Usually a story goes cold before all the facts leak out. In this case, we still had all the different versions fresh in our minds. Consequently, just who was being served by which version was plain to see. This became the inspiration for collaboration with my partner, writer/filmmaker John Greyson. “On Message” was produced in response to the versioning of these events and others like them. It is an animation using the same set of 30 odd drawings, images that were shuffled and reshuffled. Subtitles were used in each version to redirect the viewers’ interpretation of each image. The different image/text combinations tell four different stories, utilizing the well-known principle of the Kuleshov effect.
Lev Kuleshov, the early Russian filmmaker, demonstrated that by splicing two unrelated shots together, a third meaning could be conveyed. Kuleshov took a single close-up of a then-famous actor, Ivan Mozhukhin, wearing a neutral expression, and cut it together with each of four other shots: a bowl of soup, a girl, a teddy bear and a coffin. Even though the shot of the actor was exactly the same in each version, viewers still believed that he was portraying very different emotions: hunger, tenderness, grief.
Our four “film” versions, adopting different popular genres, are as follows: a melodrama about the emotional fallout of two witnesses to a de Menezes-type police killing; a musical about groovy gay boys making the scene; a cop show about the chase and arrest of a suspect; a news report about soldiers on leave in Iraq. The source material for the drawings is culled from a process of intuitive Google searches, scanning the web using associative subject terms, as well as images taken from various news sources and re-enacted dramatizations.
The drawings re-create the look of four-color reproduction through the use of a homemade separation technique. They are done as rubbings using window screening and crayons. Initially I developed the technique to give them the look of published photos; it was my response to the lack of photographic evidence of the war in the print media. Information was really only available on websites at that time. The disposability of these media images is in stark contrast to the effects on the lives of those involved. The color-shifts toward the pastel that occur as a result of the process make the violent imagery easier to look at. Rather than being repulsed by the pictures, the color palette slows down our reading of the imagery and lets the meanings sink in. For most of us these are not part of our personal experience, but we must, I think, take it personally. With the drawings in “On Message,” I have shifted away from choosing specifically violent images to work from, toward more mainstream media representations of recent events. At the same time, I adapted the technique and this new image selection approach to animation, restoring motion to still images and allowing them to come back to life.
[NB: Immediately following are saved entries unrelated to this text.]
Simulation summary

According to DFT-r2SCAN, the Al_{In} defect in hexagonal indium nitride (1 out of 18) has a substitution energy of -2.68 eV.
At the DFT-PBE level, the Vac_{Ge}^0 defect in Ge1 O4 Si1 (space group P21/c) (supercell of 36 atoms) shows an average outward relaxation of the first-neighbor shell around the defect of 0.092 Å and a maximum host-atom displacement of 0.170 Å.
At the DFT-PBE level, an Au1 In1 Sn1(0 0 1) slab (space group C2/m) (d_slab = 11.6 Å) shows an E_surf of 0.33 J/m^2.
At the DFT-PBE level, Cd2 Sb2 Sr1 (space group P-3m1) (remark: doubtful) shows a DOS near E_F (about ±0.2 eV) of 0.029 states/eV per atom.
At the DFT-PBEsol level, Mo1 N2 Ta1 (space group P3m1) shows a DOS near E_F (about ±0.4 eV) of 0.312 states/eV per atom.
At the DFT-r2SCAN level, the (101) surface of delta′-Ti2N (space group I41/amd) (11.2 Å film) shows a calculated band-gap energy of 0.00 eV.
According to DFT-PBE, a lead metaantimonate(11-20) slab (space group P-31m) (d_slab = 5.4 Å) has an E_vac − E_VBM of 6.91 eV.
At the PBE0@PBE level, RbBr (space group P4/mmm) (under +1% of biaxial strain in the (001) plane) shows a calculated maximum gap around the Fermi energy of 6.329 eV and a calculated energy of the lowest unoccupied state relative to the highest occupied state of 6.329 eV. Experimentally, unstrained RbBr (NaCl structure, Fm-3m) has a band gap of 7.2 eV.
According to SCAN, a C2 Si1(11-20) slab (space group P3m1) (d_slab = 5.9 Å) has a calculated minimum direct band gap of 0.663 eV.
According to DFT-PBE, a (001)-oriented film of Fe1 Ni1 (≈9-Å-thick layer, film plane {110} in the underlying cubic frame, outermost Fe exchanged for Ru) has a magnetic moment of 1.42 μB per atom.
At the DFT-PBEsol level, a Mg1 Se1 Te2 Zn2(1 0 0) slab (space group Imm2) (d_slab = 4.3 Å) shows an E_vac − E_VBM of 5.60 eV.
At the DFT-PBE level, Al1 Ga5 Sb6 (space group Cm) shows a ΔH_f of -0.16 eV atom⁻¹.
At the SevenNet-0+D3(BJ) (machine-learned potential) level, the (100) surface of anatase-type SnO2 (space group I41/amd) (6.0 Å film) shows an E_surf of 1.15 J/m^2.
At the DFT-PBEsol level, a Cd2 Mn1 S3(0 1 0) slab (space group Imm2) (d_slab = 12.1 Å) shows an E_vac − E_VBM of 5.03 eV.
At the DFT-PBEsol level, Cd1 S4 Zn3 (space group P-43m) shows a bulk elastic modulus of 75 GPa.
At the DFT-PBE level, a NaCl-type potassium iodide(0 0 1) slab (d_slab = 7.2 Å) shows an E_surf of 0.08 J/m^2. Measurements on it find a surface energy of 0.139 J/m² ((001) face, extrapolated to 0 K, cleavage or contact angle).
According to DFT-PBEsol, TiVCo4Sn2 (space group P4/mmm) has a DOS near E_F (about ±0.4 eV) of 0.909 states/eV per atom, a spin polarization near E_F of 4.67 %, a maximum atom-resolved spin moment of 0.995 μ_B and an enthalpy of mixing ΔH_mix from the Fm-3m end members VCo2Sn and TiCo2Sn of 0.030 meV/atom.
According to DFT-PBEsol, the Vac_{Co}^0 defect in P2-sodium cobalt oxide (32-atom supercell, referenced to the pure elements) has a formation energy of 3.35 eV.
At the HSE06@PBE level, the (010) surface of SnSi3 (space group Fmm2) (19.3 Å film, hydrogen-capped) shows an E_vac − E_VBM of 4.59 eV.
According to DFT (LDA), the Sn_{As} defect (site 3 of 5) in Al6 As5 P1 (space group Cm) (1 out of 10) has a lattice parameter along the a axis of 20.92 Å, a b of 3.971 Å, a c-axis lattice parameter of 6.906 Å, an average bond length at the dopant site (4 nearest neighbors) of 2.583 Å and a per-atom volume change ΔV/V_0 of 2.208 %.
At the DFT-PBEsol level, the (11-20) surface of GaAl2P3 (space group P3m1) (9.7 Å film) shows an E_surf of 0.96 J/m^2.
According to DFT-PBE, a sheet of WMoSe4 (space group Pmmn) (1 layer) (remark: doubtful: it includes the strain energy of another functional's geometry) has a ΔH_f of -0.60 eV atom⁻¹.
At the DFT-PBEsol level, the Vac_{Te}^0 defect (next to 3 Cd and 1 Hg) in Cd1 Hg1 Te2 (space group P3m1) (36-atom supercell, referenced to the pure elements) shows a formation energy of 1.81 eV.
According to PET-OMat-S (machine-learned potential), a Hf1 Mo1 N2(11-20) slab (space group P-6m2) (d_slab = 5.9 Å) has an E_surf of 1.80 J/m^2.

First-principles data

V$_{2}$Ni$_{13}$ in P-1, (001) slab, film 12.3 angstroms in thickness
functional: PET-OMat-S (machine-learned potential)
surface energy γ: 2.46 J/m^2

LaBiTe in Pnma, (100) slab, film 4.0 angstroms in thickness
functional: DFT (PBEsol)
surface energy γ: 0.91 J/m^2

AgNCO in Cmcm, Cr substituting for Ag, 25% Cr
functional: PBEsol+DMFT
long-time d-shell moment in the paramagnet (maximum over sites): 4.481 Bohr magnetons
largest unscreened (instantaneous) d-shell local moment: 4.540 Bohr magnetons

HfSnPtSe6 in Cm, neutral H interstitial, 27-atom cell
functional: r2SCAN+D3(BJ)
largest host-atom relaxation distance: 0.319 Å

At this juncture in history with the “war on terror” at a safe distance, viewed through the wrong end of a telescope, our access has never been more up close and personal. I find myself playing the spin-doctors’ game. Hence the aim of the work I have chosen to display below should operate as a feedback loop or an echo response using the lessons of Kuleshov. My intention is to unpack the mechanism by which special interests are served and to confront my own contradictions. Incapable of seeing the big picture, it seems necessary for us to edit together as many small pictures as we can, to start seeing them in some sort of sequence. But we must then also scramble them, reshuffle, re-edit, remind ourselves that the order can/must change.